Parliament Terminates Mandates of Three Opposition MPs, Former Speaker
Georgian Dream-led Parliament today terminated the MP mandates of Lelo party’s Badri Japaridze, Labor chair Shalva Natelashvili, Droa leader Elene Khoshtaria and former Speaker Kakha Kuchava.
GD lawmakers stripped Japaridze of his mandate as he was found guilty of fraud by the Tbilisi City Court in January in the controversial TBC Bank case. However, Japaridze walked free as the Court noted the statute of limitations on the crime had passed.
Meanwhile, the Parliament revoked the credentials of Natelashvili and Khoshtaria over their absence from parliamentary sittings. The two were the last elected opposition MPs continuing to refuse to enter the Parliament following the boycott over the “rigged” 2020 elections, until Natelashvili announced on February 10 he would take up his mandate. Khoshtaria has not objected to the termination, however.
Kuchava requested to have his powers terminated after resigning as Parliament Speaker in late December 2021.
Following the development, the three opposition lawmakers cannot be replaced, as largely all opposition outfits annulled the rest of their party lists during the parliamentary boycott.
Now the opposition parties in total only hold 55 of the 60 seats they initially received in the elections, as earlier in 2021 United National Movement and Lelo leaders Nika Melia and Mamuka Khazaradze, respectively, also had their mandates terminated.
Opposition, civil society criticism
The GD lawmakers’ plan to move forward with terminating the mandates of Japaridze and Natelashvili had been widely criticized by the opposition and the civil society.

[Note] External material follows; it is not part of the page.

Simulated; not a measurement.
{"formula": "RhPt2Zn", "space_group": "Cmmm", "property": "plasma frequency and Fermi velocity", "method": {"name": "r²SCAN", "program": "The DFT code and BoltzTraP2 26.3.1", "known_error": "In our tests on 28 metals, its plasma frequencies missed the measured ones by 13% in the median and were mostly too high, most of all in the magnets Fe and FeSn, at 1.7 and 2.6 times the measured."}, "notes": ["BoltzTraP2 interpolated the bands from 1458 irreducible k-points. The sums over the Fermi surface are at 300 K, without spin–orbit coupling. The plasma frequency is Drude's, unscreened. All electrons are taken to have one mean free path λ, which isn't calculated. Correlations that make electrons heavier are left out."], "values": {"plasma_frequency_eV": 7.1, "rms_fermi_velocity_1e5_m_per_s": 6.33, "resistivity_times_mean_free_path_1e-16_ohm_m2": 6.45, "lowest_plasma_frequency_eV": 6.27, "highest_plasma_frequency_eV": 8.17, "resistivity_times_mean_free_path_along_best_axis_1e-16_ohm_m2": 4.97, "resistivity_times_mean_free_path_along_worst_axis_1e-16_ohm_m2": 8.25}, "structure": {"cell": {"a": 5.514, "b": 7.584, "c": 2.747}, "sites": [["Rh", "2a", 0, 0, 0], ["Pt", "4f", 0.25, 0.25, 0.5], ["Zn", "2b", 0.5, 0, 0]], "relaxed_in": "r²SCAN", "starting_structure": "a calculated one from the Alexandria database"}, "ground_state": {"method": "r²SCAN", "program": "dft", "energy_above_hull_meV_per_atom": 0, "magnetic_order": "none"}, "notes_on_the_results": {"notes": ["The plasma frequency is 8.17 eV along c, 6.71 along a and 6.27 along b, with a root mean square of 7.10. On their own k-mesh, these sums have 0.69 states per eV and atom at the Fermi level.", "The resistivity times λ is 4.97 × 10⁻¹⁶ Ω m² along c, 6.98 along a and 8.25 along b, with a harmonic mean of 6.45."]}, "run_times": {"this_property": ["r²SCAN single point with band energies, 4 runs (4 atoms, 686 k-points): from 11 s (bands at 217 k-points) to 15 s (bands at 320 k-points) on 4 vCPUs (AMD EPYC), summing to 53 s.", "r²SCAN single point with band energies (4 atoms, 686 k-points, bands at 1,458 k-points): 9 s on 16 vCPUs (AMD EPYC).", "BoltzTraP2, band interpolation and Boltzmann transport, 3 runs (4 atoms): from 12 s (6 bands, 217 irreducible k-points) to 19 s (7 bands, 1,458 irreducible k-points) on 4 vCPUs (Intel Xeon), summing to 44 s.", "Together these used 8.9 vCPU-minutes."]}}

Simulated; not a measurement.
{"formula": "Li2ZrF6", "space_group": "P-31m", "property": "quasiparticle band gap", "method": {"name": "G₀W₀ from r²SCAN, without phonons or spin–orbit coupling, but for the values that name the coupling", "program": "dft", "known_error": "We have no test on such halides, and in our tests on 47 oxides of early transition metals G₀W₀ from r²SCAN was 0.3 eV wider than the measured band gaps on average, and 1.2 above the edges of absorption."}, "notes": ["For the gap with spin–orbit coupling, each band edge is moved as the coupling moves it in r²SCAN.", "Excitons absorb light below this gap: in our calculations on halides by 0.1 eV in a network with a narrow gap, as in PbI₂, and by 0.5 to 2.3 eV where the gap is wide or the complexes are separate, as in NaCl, LiF and Cs₂TiBr₆.", "The DFT code gives the quasiparticle levels, and our own scripts extrapolate them in plane waves and k-points and interpolate them onto a denser mesh of k-points."], "values": {"band_gap_eV": 11.59, "gap_type": "indirect", "valence_top_at": "Γ", "conduction_bottom_at": "M", "least_direct_gap_eV": 11.69, "least_direct_gap_at": "M", "numerical_error_eV": 0.09, "quasiparticle_weight_at_valence_top": 0.8, "quasiparticle_weight_at_conduction_bottom": 0.85, "gap_between_the_same_states_in_r²SCAN_eV": 7.5, "gap_between_the_same_states_with_bare_exchange_eV": 20.9, "band_gap_with_spin_orbit_eV": 11.57, "least_direct_gap_with_spin_orbit_eV": 11.68}, "structure": {"cell": {"a": 4.951, "c": 4.642}, "sites": [["Li", "2c", "1/3", "2/3", 0], ["Zr", "1b", 0, 0, 0.5], ["F", "6k", 0.3304, 0, 0.2431]], "relaxed_in": "r²SCAN", "starting_structure": "a measured one from the Crystallography Open Database"}, "ground_state": {"method": "r²SCAN", "program": "dft", "energy_above_hull_meV_per_atom": 0, "band_gap_eV": 7.5, "magnetic_order": "none"}, "notes_on_the_results": {"notes": ["On 64 k-points, with the screening and the empty bands cut off at 100 eV, G₀W₀'s gap is an unconverged 11.30 eV. Extrapolating the mesh, from 24 and 64 points, changes that by −0.01 eV. Extrapolating the basis, by runs with harder PAW files and cutoffs of up to 400 eV on a coarser mesh, and by a remainder that is fitted to higher cutoffs in small cells, changes it by +0.30 eV. The numerical error is about ±0.09 eV, mostly from the basis.", "Leaving out phonons usually makes so wide a gap wider than the real one, but G₀W₀ itself can fall short here, and the two errors then partly cancel: against measured gaps with the phonons' narrowing removed, G₀W₀ from r²SCAN was 0.3 eV too narrow in MgO and 0.9 in LiF.", "Spin–orbit coupling changes r²SCAN's gap by under 0.02 eV."]}, "run_times": {"this_property": ["G₀W₀@r²SCAN quasiparticle energies with their ground state, 5 runs (9 atoms): from 8 s (2×2×2 k-mesh, 254 bands, 100 eV screening cutoff) to 87 s (2×2×2 k-mesh, 968 bands, 260 eV screening cutoff) on 4 vCPUs (Intel Xeon), summing to 3.0 min.", "G₀W₀@r²SCAN quasiparticle energies with their ground state (9 atoms, 2×2×2 k-mesh, 1,820 bands, 400 eV screening cutoff): 24 s on 16 vCPUs (AMD EPYC).", "r²SCAN single point with band energies, 2 runs (9 atoms, 5×5×5 k-mesh): 5 s (bands at 13 k-points) and 9 s (bands at 1 k-point) on 4 vCPUs (Intel Xeon).", "r²SCAN+SOC single point with band energies (9 atoms, 5×5×5 k-mesh, with a search for the band edges over many further k-points): 4 s on 16 vCPUs (AMD EPYC).", "Together these used 20 vCPU-minutes."]}}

Ahead of today’s sitting, United National Movement’s Khatia Dekanoidze had argued the ruling party aimed to bar the opposition outfits from garnering the necessary 50 votes to set up an investigative committee of the treatment of jailed ex-President Mikheil Saakashvili.
Besides she called for the opposition outfits’ proportional lists to be reinstated so that “every [terminated] mandate returns to the opposition.”
Meanwhile, Badri Japaridze argued the GD’s decision was a “continuation of the unfair political persecution” against him.
Also on February 15, Girchi – New Political Center MP Iago Khvichia slammed the GD “for becoming cocky,” and argued that MPs are not entitled to take away their fellow colleagues’ mandates, “granted by the Georgian population.”
Transparency International Georgia and International Society for Fair Elections and Democracy (ISFED), key local watchdogs argued on February 10 that the move may have been aimed at weakening the opposition and consequently at the ineffective exercise of their supervisory function of the Parliament.
Touching upon the GD’s legal reasoning for the terminations, in Japaridze’s case the watchdogs argued that while the Constitution indicates conviction by court judgment as one of the reasons for early termination of powers, the “conviction alone does not constitute the grounds” for the revokement. Also, the CSOs noted that higher instance courts may overturn the ruling following appeals.
They maintained that the Consitution merely mandates the Parliament to deliberate on the expediency of terminating an MP’s authority in this case, and to make the final call considering the interests of the country and the electorate.
With regards to Natelashvili and Khoshtaria, whose powers were terminated over “absences without good reason ” from the parliamentary sittings, the watchdogs recalled that the Parliament had earlier refused to make the move on the same grounds.